By | Category: Travel rumblings

Malaga

Yes, in January 1997 it cost just £59 to travel to Malaga and Alicante, £79 to Faro in the Algarve and £99 to Greece.

We’ve just moved house. Like all movers, up we went into the loft to bring down all those boxes packed with unwanted china and the like which were hidden from sight years ago. In unwrapping them to see whether they would join us in the new home the wrapping was January 1997, seventeen years ago. And it included the travel features from a few newspapers when many were still broadsheet and thus, better for wrapping and protecting all those things you felt you had to keep.

Some places were hardly mentioned, places like Dubai which appeared in only one of the 45 adverts that I read through. Then it cost £280 to buy a return flight. Today Dubai is a popular destination that is strongly marketed. Back then it hardly registered on people’s holiday radar. Mexico appeared in half a dozen of the ads and the Cape Verde Islands were nowhere to be seen. British Midland advertised Bergen in Norway for £239 return whereas today with low-cost flights you would pay half of that. Chamonix – for a week’s skiing in late March on a half-board basis was available for £398.

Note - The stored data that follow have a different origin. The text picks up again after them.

Values estimated by a neural network for materials that may not exist (not simulated directly)

an ML model of a dielectric-dependent hybrid + spin-orbit coupling run on β-Al1.25In0.5Ga0.25O3/β-In0.25Al0.75GaO3 heterojunction grown on β-Al1.25In0.25Ga0.5O3(001) (remark: this method failed a lab check) finished: valence band offset ΔE_v (positive if lower in β-Al0.75In0.25GaO3) = -0.05 eV
an ML model of a dielectric-dependent hybrid + spin-orbit coupling run on BaTiO3/BaTi0.75Zr0.25O3 heterojunction grown on LSAT(001) (remark: this method failed a lab check) finished: valence band offset ΔE_v (positive if lower in BaZr0.25Ti0.75O3) = 0.38 eV
an ML model of a dielectric-dependent hybrid + spin-orbit coupling run on YAlO3/Ba0.5Pb0.5TiO3 on PrScO3(001) (remark: this method failed a lab check) finished: valence band offset ΔE_v (positive if lower in Ba0.5Pb0.5TiO3) = -0.92 eV
an ML model of a dielectric-dependent hybrid + spin-orbit coupling run on Sr0.5Pb0.5ZrO3/KTaO3 on K0.5Na0.5TaO3(001) (remark: this method failed a lab check) finished: valence band offset ΔE_v (positive if lower in KTaO3) = 1.16 eV
an ML model of a dielectric-dependent hybrid + spin-orbit coupling run on BaSnO3/NaNbO3 heterojunction grown on PrScO3(001) (remark: this method failed a lab check) finished: valence band offset ΔE_v (positive if lower in NaNbO3) = -0.65 eV
an ML model of a dielectric-dependent hybrid + spin-orbit coupling run on Y0.5La0.5InO3/Sr0.5Ba0.5ZrO3 heterojunction grown on LaScO3(001) (remark: this method failed a lab check) finished: valence band offset ΔE_v (positive if lower in Ba0.5Sr0.5ZrO3) = 0.62 eV
an ML model of a dielectric-dependent hybrid + spin-orbit coupling run on PbTi0.75Hf0.25O3/Na0.5K0.5TaO3 heterojunction grown on LaGaO3(001) (remark: this method failed a lab check) finished: valence band offset ΔE_v (positive if lower in K0.5Na0.5TaO3) = 1.32 eV
an ML model of a dielectric-dependent hybrid + spin-orbit coupling run on LaSc0.5Al0.5O3/Na0.5K0.5TaO3 heterojunction grown on KTa0.5Nb0.5O3(001) (remark: this method failed a lab check) finished: valence band offset ΔE_v (positive if lower in K0.5Na0.5TaO3) = 0.03 eV
an ML model of a dielectric-dependent hybrid + spin-orbit coupling run on Pb0.5Ba0.5HfO3/BaSnO3 heterojunction grown on SrTiO3(001) (remark: this method failed a lab check) finished: valence band offset ΔE_v (positive if lower in BaSnO3) = 1.30 eV
an ML model of a dielectric-dependent hybrid + spin-orbit coupling run on BiGa0.25Al0.75O3/KTaO3 heterojunction grown on LaAl0.75Y0.25O3(001) (remark: this method failed a lab check) finished: valence band offset ΔE_v (positive if lower in KTaO3) = 0.94 eV
an ML model of a dielectric-dependent hybrid + spin-orbit coupling run on β-Al0.75In0.5Ga0.75O3/β-Al1.5In0.25Ga0.25O3 on β-Al0.75In0.5Ga0.75O3(001) (remark: this method failed a lab check) finished: valence band offset ΔE_v (positive if lower in β-Al1.5In0.25Ga0.25O3) = 0.34 eV
an ML model of a dielectric-dependent hybrid + spin-orbit coupling run on PbTi0.5Sn0.5O3/PbTiO3 heterojunction grown on BaSnO3(001) (remark: this method failed a lab check) finished: valence band offset ΔE_v (positive if lower in PbTiO3) = -0.25 eV
an ML model of a dielectric-dependent hybrid + spin-orbit coupling run on KSb0.25Nb0.75O3/PbTiO3 heterojunction grown on LaGaO3(001) (remark: this method failed a lab check) finished: valence band offset ΔE_v (positive if lower in PbTiO3) = -1.47 eV
an ML model of a dielectric-dependent hybrid + spin-orbit coupling run on PbTiO3/Na0.5K0.5NbO3 heterojunction grown on KTaO3(001) (remark: this method failed a lab check) finished: valence band offset ΔE_v (positive if lower in K0.5Na0.5NbO3) = 0.98 eV
an ML model of a dielectric-dependent hybrid + spin-orbit coupling run on LaSc0.25Al0.75O3/KTaO3 heterojunction grown on PbSnO3(001) (remark: this method failed a lab check) finished: valence band offset ΔE_v (positive if lower in KTaO3) = -0.05 eV
an ML model of a dielectric-dependent hybrid + spin-orbit coupling run on BiScO3/YIn0.25Sc0.75O3 heterojunction grown on Sr0.5Pb0.5Hf0.5Ti0.5O3(001) (remark: this method failed a lab check) finished: valence band offset ΔE_v (positive if lower in YSc0.75In0.25O3) = 0.87 eV
an ML model of a dielectric-dependent hybrid + spin-orbit coupling run on Ag0.5Na0.5TaO3/AgNbO3 heterojunction grown on KTaO3(001) (remark: this method failed a lab check) finished: valence band offset ΔE_v (positive if lower in AgNbO3) = -0.43 eV
an ML model of a dielectric-dependent hybrid + spin-orbit coupling run on PbTi0.75Hf0.25O3/Sr0.5Ba0.5ZrO3 heterojunction grown on BaHf0.25Sn0.75O3(001) (remark: this method failed a lab check) finished: valence band offset ΔE_v (positive if lower in Ba0.5Sr0.5ZrO3) = 1.26 eV
an ML model of a dielectric-dependent hybrid + spin-orbit coupling run on β-Al0.5In0.25Ga1.25O3/β-Al1.5In0.25Ga0.25O3 heterojunction grown on β-Ga2O3(010) (remark: this method failed a lab check) finished: valence band offset ΔE_v (positive if lower in β-Al1.5In0.25Ga0.25O3) = 0.29 eV
an ML model of a dielectric-dependent hybrid + spin-orbit coupling run on BaSnO3/LaYO3 heterojunction grown on LaYO3(001) (remark: this method failed a lab check) finished: valence band offset ΔE_v (positive if lower in LaYO3) = -0.27 eV
an ML model of a dielectric-dependent hybrid + spin-orbit coupling run on LaScO3/SrHf0.25Zr0.75O3 heterojunction grown on PrScO3(001) (remark: this method failed a lab check) finished: valence band offset ΔE_v (positive if lower in SrZr0.75Hf0.25O3) = 0.55 eV
an ML model of a dielectric-dependent hybrid + spin-orbit coupling run on β-Al0.75Ga1.25O3/β-Al0.5In0.25Ga1.25O3 on β-Al1.5In0.5O3(−201) (remark: this method failed a lab check) finished: valence band offset ΔE_v (positive if lower in β-Al0.5In0.25Ga1.25O3) = -0.25 eV
an ML model of a dielectric-dependent hybrid + spin-orbit coupling run on Ag0.5K0.5TaO3/SrHfO3 heterojunction grown on Ba0.5Sr0.5TiO3(001) (remark: this method failed a lab check) finished: valence band offset ΔE_v (positive if lower in SrHfO3) = 0.58 eV
an ML model of a dielectric-dependent hybrid + spin-orbit coupling run on KNbO3/PbZrO3 heterojunction grown on BaTiO3(001) (remark: this method failed a lab check) finished: valence band offset ΔE_v (positive if lower in PbZrO3) = -0.75 eV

Neural-network predictions for real and hypothetical materials (not simulated directly):

We ran ML-r2SCAN with HSE06 band edges on a N monovacancy (V$_{N}$) in Nb$_2$YO$_5$N (P1) (remark: further charges may be stable) and found that its (+/0) CTL above the VBM is 3.3 eV.
When Nb on Hf's site in HfS2 (R-3m) is calculated with ML-HSE06 (remark: further charges may be stable), the (+/0) CTL above the VBM is 1.0 eV.
When Er at the Cd position (Er$_{Cd}$) in CdSrS$_2$ (Pnma) is calculated with ML-HSE06 (remark: further charges may be stable; 4f levels left out), the (+/0) CTL above the VBM is 2.6 eV.
We ran ML-r2SCAN with HSE06 band edges on an As monovacancy (V$_{As}$) in Zn$_2$In$_2$SiSnAs$_6$ (I$\bar{4}$2m) (remark: further charges may be stable) and found that its (+/0) CTL above the VBM is 0.6 eV.
When an O interstitial (O$_{i}$) in ferric niobate (P$\bar{1}$) is calculated with ML-HSE06 (remark: further charges may be stable), the (+/0) CTL above the VBM is 1.3 eV.
We ran ML-HSE06 on Zr on La's site in BaLa2ZnS5 (I4/mcm) (remark: further charges may be stable) and found that its (+/0) CTL above the VBM is 1.8 eV.
When F at the O position (F$_{O}$) in tungstia (P2$_1$/c) is calculated with ML-HSE06 (remark: further charges may be stable), the (+/0) CTL above the VBM is 3.0 eV.
We ran ML-r2SCAN with HSE06 band edges on F at the O position (F$_{O}$) in inverse spinel dizinc stannate (P4$_1$22) (remark: further charges may be stable) and found that its (+/0) CTL above the VBM is 3.3 eV.
When Mo at the As position (Mo$_{As}$) in SnAsO$_4$ (C2/m) is calculated with ML-r2SCAN+rVV10 with HSE06 band edges (remark: further charges may be stable), the (+/0) CTL above the VBM is 2.1 eV.
We ran ML-DD-RSH-CAM on O vacancy in PbTiTeO6 (C2/m) (remark: further charges may be stable) and found that its (+/0) CTL above the VBM is 2.4 eV.
When Al at the Mg position (Al$_{Mg}$) in calcium magnesium silicide (Pnma) is calculated with ML-HSE06 (remark: further charges may be stable), the (+/0) CTL above the VBM is 0.3 eV.
We ran ML-HSE06 on Sb on Ge's site in CdGeN2 (Pna21) (remark: further charges may be stable) and found that its (+/0) CTL above the VBM is 2.2 eV.
We ran ML-HSE06 on Br at the Te position (Br$_{Te}$) in CdBa$_2$Te$_3$ (P$\bar{3}$m1) (remark: further charges may be stable) and found that its (+/0) CTL above the VBM is 1.8 eV.
We ran ML-HSE06 on interstitial Th in Hf2ThS6 (C2/m) (remark: further charges may be stable) and found that its (+/0) CTL above the VBM is 2.2 eV.
When Ga at the O position (Ga$_{O}$) in silicon(IV) oxide (P3$_1$21) is calculated with ML-HSE06 (remark: further charges may be stable), the (+/0) CTL above the VBM is 4.1 eV.
When P at the S position (P$_{S}$) in VMn$_4$S$_5$ (I4/m) is calculated with ML-r2SCAN with HSE06 band edges (remark: further charges may be stable), the (+/0) CTL above the VBM is 0.3 eV.
We ran ML-r2SCAN with HSE06 band edges on a N interstitial (N$_{i}$) in Ga$_3$Mg$_3$N$_5$ (P$\bar{1}$) (remark: further charges may be stable) and found that its (+/0) CTL above the VBM is 1.3 eV.
When Co at the Zn position (Co$_{Zn}$) in Zn$_2$TeSe (I$\bar{4}$2d) is calculated with ML-HSE06 (remark: further charges may be stable), the (+/0) CTL above the VBM is 0.0 eV.
When Sb at the Ge position (Sb$_{Ge}$) in Be$_2$GeSiAs$_4$ (I$\bar{4}$) is calculated with ML-r2SCAN with HSE06 band edges (remark: further charges may be stable), the (+/0) CTL above the VBM is 1.2 eV.
When Zr on La's site in La2Si2O7 (P-1) is calculated with ML-HSE06 (remark: further charges may be stable), the (+/0) CTL above the VBM is 5.0 eV.
We ran ML-HSE06 on an O monovacancy (V$_{O}$) in ZrTi$_3$O$_8$ (P1) (remark: further charges may be stable) and found that its (+/0) CTL above the VBM is 3.9 eV.
We ran ML-DD-RSH-CAM on an O monovacancy (V$_{O}$) in GaPdTeO$_6$ (C2/c) (remark: further charges may be stable) and found that its (+/0) CTL above the VBM is 1.3 eV.
We ran ML-r2SCAN+rVV10 with HSE06 band edges on a Sb interstitial (Sb$_{i}$) in CaSb$_2$S$_4$ (Pnma) (remark: further charges may be stable) and found that its (+/0) CTL above the VBM is 1.2 eV.
We ran ML-HSE06 on Sc at the Mg position (Sc$_{Mg}$) in magnesium tin nitride (I$\bar{4}$2d) (remark: further charges may be stable) and found that its (+/0) CTL above the VBM is 2.1 eV.
When S vacancy in Li4TiS4 (I-42m) is calculated with ML-r2SCAN with HSE06 band edges (remark: further charges may be stable), the (+/0) CTL above the VBM is 2.4 eV.
We ran ML-HSE06 on F at the Se position (F$_{Se}$) in Cd$_4$Te$_3$Se (Pmn2$_1$) (remark: further charges may be stable) and found that its (+/0) CTL above the VBM is 1.4 eV.
We ran ML-DD-RSH-CAM on Sr at the K position (Sr$_{K}$) in NaKTe (Pnma) (remark: further charges may be stable) and found that its (+/0) CTL above the VBM is 3.7 eV.
When a Cu antisite on the Ge site (Cu$_{Ge}$) in CuGe$_2$InS$_4$ (I$\bar{4}$2m) is calculated with ML-DD-RSH-CAM (remark: further charges may be stable), the (+/0) CTL above the VBM is 0.3 eV.
When an interstitial H atom (H$_{i}$) in manganese metastannate (P2$_1$/m) is calculated with ML-DD-RSH-CAM (remark: further charges may be stable), the (+/0) CTL above the VBM is 3.4 eV.
We ran ML-HSE06 on a Li monovacancy (V$_{Li}$) in MoLi$_6$N$_4$ (P4$_2$/nmc) (remark: further charges may be stable) and found that its (+/0) CTL above the VBM is 0.3 eV.
When Si at the Ga position (Si$_{Ga}$) in GaCuSeS (I2$_1$2$_1$2$_1$) is calculated with ML-r2SCAN with HSE06 band edges (remark: further charges may be stable), the (+/0) CTL above the VBM is 1.7 eV.
We ran ML-r2SCAN on interstitial H in LiSiC2 (I41/amd) (remark: further charges may be stable) and found that its (+/0) CTL above the VBM is 1.4 eV.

Q: What does ML-r2SCAN with HSE06 band edges give for an antimony atom occupying a tin lattice site (Sb_{Sn}) in BeSnAs2 (space group I-42d) (growth conditions giving the lowest defect formation energy) (remark: further charges may be stable)?
A: The formation energy at the VBM for charge state 0 is 1.1 eV.

Task: estimate the ML-r2SCAN with HSE06 band edges result for Th on Ca's site in Sr2CaBN3 (space group P4/mmm) (in the growth that favours it most) (remark: further charges may be stable).
Answer: formation energy at the VBM for charge state 0 1.6 eV

Task: estimate the ML-r2SCAN+rVV10 with HSE06 band edges result for an iron atom occupying a magnesium lattice site (Fe_{Mg}) in CdMgO2 (space group Cm) (growth conditions giving the lowest defect formation energy) (remark: further charges may be stable).
Answer: formation energy at the VBM for charge state 0 0.1 eV

Q: What does ML-r2SCAN with HSE06 band edges give for a native fluorine interstitial (F_{i}) in LaSbF8 (space group P2_1/m) (growth conditions giving the lowest defect formation energy) (remark: further charges may be stable)?
A: The formation energy at the VBM for charge state 0 is 1.9 eV.

Task: estimate the ML-r2SCAN with HSE06 band edges result for hydrogen in an interstitial position (H_{i}) in Ag3VS4 (space group P-43m) (growth conditions giving the lowest defect formation energy) (remark: further charges may be stable).
Answer: formation energy at the VBM for charge state 0 1.8 eV

Q: What does ML-r2SCAN with HSE06 band edges give for a selenium atom occupying a phosphorus lattice site (Se_{P}) in trilithium heptaphosphide (space group P2_12_12_1) (growth conditions giving the lowest defect formation energy) (remark: further charges may be stable)?
A: The formation energy at the VBM for charge state 0 is 2.3 eV.

Task: estimate the ML-r2SCAN+rVV10 with HSE06 band edges result for a nitrogen atom occupying a tellurium lattice site (N_{Te}) in LaBi3Te6 (space group P2_1/m) (growth conditions giving the lowest defect formation energy) (remark: further charges may be stable).
Answer: formation energy at the VBM for charge state 0 2.9 eV

Task: estimate the ML-r2SCAN with HSE06 band edges result for a strontium atom occupying a silver lattice site (Sr_{Ag}) in Ag3PSe4 (space group Pmn2_1) (growth conditions giving the lowest defect formation energy) (remark: further charges may be stable).
Answer: formation energy at the VBM for charge state 0 1.9 eV

Task: estimate the ML-r2SCAN with HSE06 band edges result for a fluorine atom occupying a sulfur lattice site (F_{S}) in Hf2N2S (space group P-3m1) (growth conditions giving the lowest defect formation energy) (remark: further charges may be stable).
Answer: formation energy at the VBM for charge state 0 1.2 eV

Task: estimate the ML-r2SCAN with HSE06 band edges result for a chromium atom occupying a selenium lattice site (Cr_{Se}) in silver antimony selenide (space group Cc) (growth conditions giving the lowest defect formation energy) (remark: further charges may be stable).
Answer: formation energy at the VBM for charge state 0 2.2 eV

Q: What does ML-r2SCAN with HSE06 band edges give for a manganese atom occupying an aluminum lattice site (Mn_{Al}) in aluminum oxide (space group Pbcn) (growth conditions giving the lowest defect formation energy) (remark: further charges may be stable)?
A: The formation energy at the VBM for charge state 0 is 0.9 eV.

Task: estimate the ML-r2SCAN with HSE06 band edges result for a selenium atom occupying a nitrogen lattice site (Se_{N}) in Al5C3N (space group P6_3/mmc) (growth conditions giving the lowest defect formation energy) (remark: further charges may be stable).
Answer: formation energy at the VBM for charge state 0 3.2 eV

Task: estimate the ML-r2SCAN+rVV10 with HSE06 band edges result for cadmium on the beryllium site (Cd_{Be}) in Ca2Be2Cd6HgTe11 (space group P2_1) (growth conditions giving the lowest defect formation energy) (remark: further charges may be stable).
Answer: formation energy at the VBM for charge state 0 0.0 eV

Q: What does ML-r2SCAN+rVV10 with HSE06 band edges give for an oxygen atom occupying a phosphorus lattice site (O_{P}) in aluminum phosphide (space group P6_3mc) (growth conditions giving the lowest defect formation energy) (remark: further charges may be stable)?
A: The formation energy at the VBM for charge state 0 is 2.8 eV.

Task: estimate the ML-r2SCAN with HSE06 band edges result for a silicon atom occupying a gallium lattice site (Si_{Ga}) in GaAl4P5 (space group Imm2) (growth conditions giving the lowest defect formation energy) (remark: further charges may be stable).
Answer: formation energy at the VBM for charge state 0 1.0 eV

Q: What does ML-r2SCAN with HSE06 band edges give for calcium on the niobium site (Ca_{Nb}) in Ca4Nb2O9 (space group P2_1/c) (growth conditions giving the lowest defect formation energy) (remark: further charges may be stable)?
A: The formation energy at the VBM for charge state 0 is 3.9 eV.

Thomson Holidays were offering a special from Birmingham to Cyprus in early June 1997 for£ 263 for a three star self-catering holiday whilst their most expensive was £860 per person for a 14 night full-board holiday at the 4* Polycarpia hotel in July just before the summer holidays began. Kuoni offered Bali for 12 nights in, what it called, a medium class hotel with no meals for £599. Thomas Cook weren’t advertising in that issue.

It is the price of long-haul holidays and flights that you really notice the difference. Australia was £498 return, roughly what I was paying twenty-years earlier so inflation would have made that much cheaper. Today the price would be closer to £799. New York at £184 would be nearer double that even in the sales.

Why?

Air Passenger Duty – APD – that tax that has jumped for just a few pounds to over £80 in the last twenty years for long-haul flights. But has it deterred us from flying or just made it more expensive?